As with other destinations for respite and leisure, the amenities and entertainments available on the Kent coastline were outlined to readers in a range of printed texts. Alongside more formal travel guides, a number of narrative poems presented a lively picture of the experience of the late eighteenth-century holiday-goer. The Sea-side, an epistolary poem published in 1798, offers a notably upbeat account of a summer spent at Ramsgate. From the perspective of Simkin Slenderwit, the poem applies to Ramsgate the amiable satire and anapaestic metre that had been popularised thirty years earlier by Christopher Anstey’s The New Bath Guide (1766).
Across six letters written to his mother in London, Simkin relates the resort’s daily routines: early-morning bathing; consultations with physicians; afternoon socialising; evening balls. Simkin’s jaunty, ‘hand-gallop lines’ sketch portraits of the character types associated with the watering-place: its strutting doctors, bustling bathers, female romance-readers, and doddering dancers. As these caricatures suggest, the letters record not just jollity but ironies and misadventures. The ocean’s ‘catholic wave’, Simkin notes, cures not only the infirm and barren but rakish men and demi-reps (women of doubtful respectability). Describing an Assembly Ball, meanwhile, he relates how his brother Billy’s ‘delicate flesh-colour’d breeches’ become thoroughly stained with ‘gunpowder tea’ following a collision with a fellow carouser.
Despite these demurrers and mishaps, Simkin is a cheerleader for both the health benefits and the social ambience of Ramsgate. His letters applaud the bathing regime in patriotic terms: ‘Till noon, are the guides, the machines, and their drivers, / For the health of the nation most zealous contrivers’. He is also impressed by the sociable good humour on display during the weekly gatherings at Dandelion gardens, near Margate:
What possés from Ramsgate and Margate are seen
Repairing to lunch and to dance on the green!
All with hearts light as feathers they scud it along,
A mirthful, wide-grinning, and sport-loving throng.

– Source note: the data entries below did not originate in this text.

1. interface of In₀.₁₂₅Al₀.₁₈₇₅Ga₀.₆₈₇₅N with Ga₀.₆₂₅In₀.₃₇₅N, strained to ZnO (0001): ML-HSE06 + SOC (remark: this method failed a lab check) E_v(In₀.₁₂₅Al₀.₁₈₇₅Ga₀.₆₈₇₅N) - E_v(In₀.₃₇₅Ga₀.₆₂₅N) -0.36 eV
2. RhGe on diamond(111): ML-r2SCAN with HSE06 band edges (remark: this method failed a lab check) n-type barrier height 4.35 eV
3. Ni₀.₇₂B₀.₁₅W₀.₁₃ amorphous alloy: ML-DFT-r2SCAN (remark: a learned potential made the glass) mass per unit volume 10.72 g/cc
4. a-Se₀.₃₉Ga₀.₃₁As₀.₁₆Ge₀.₁₄: ML-r2SCAN with HSE06's shift (remark: a learned potential made the glass; this method failed a lab check) estimated E_g (Tauc) 1.17 eV
5. ordered Cd₀.₅Zn₀.₅Se (Pmn2₁), Mn incorporated on the Zn sublattice: ML-DFT-HSE06 (remark: further charges may be stable) (0/+) donor level above the valence band 0.01 eV
6. Al₅Pd₅Sc₂ (C2/m): ML-DFT-r2SCAN Drude plasma frequency 3.77 eV
7. PtCoO₂(112̄0)–Fe(110) interface: ML-r2SCAN+rVV10 (remark: this method failed a lab check) W_sep 3.50 J m⁻²
8. InTi₃Hf₃N₆ (I4̄2m): ML-DFT-r2SCAN shear modulus 118 GPa
9. TiBiSbO₆ (P3̄1c), temp. 300 K: ML-r2SCAN+U κ_L (isotopically pure) 2.81 W m-1 K-1
10. (011̄5)-oriented NiO₂ surface (R3̄m), from the bulk band edges: ML-DFT-r2SCAN E_vac − E_VBM 7.70 eV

Above all the other popular coastal resorts – Scarborough, Weymouth, Brighton, Hastings, and Margate – Simkin favours Ramsgate. Despite having to leave after six weeks (having exhausted his funds), therefore, he looks forward to returning, and the poem concludes by extolling the restorative effect of ‘these regions so healing to nerves and the spleen’.
As his name implies, of course, Simkin – like his namesake in Anstey’s New Bath Guide – is to some degree a naïve persona, whose simple-minded enthusiasm sometimes tips into bathos and hyperbole. Before bidding a final farewell to ‘ye sweet regions of washing’, he extols the pier as ‘that fabric stupendous! that monument dear!’ (it is worth noting that the ‘new harbour’ had also been termed a ‘stupendous work’ in guidebooks such as Hall’s New Margate and Ramsgate Guide). Yet the spirited sociability of Simkin and his fellow seaside-goers cannot be entirely gainsaid, and overall, the poem’s anonymous author offers a flattering, if sometimes ironic portrayal of the pleasures to be had from ‘Summerising at Ramsgate’.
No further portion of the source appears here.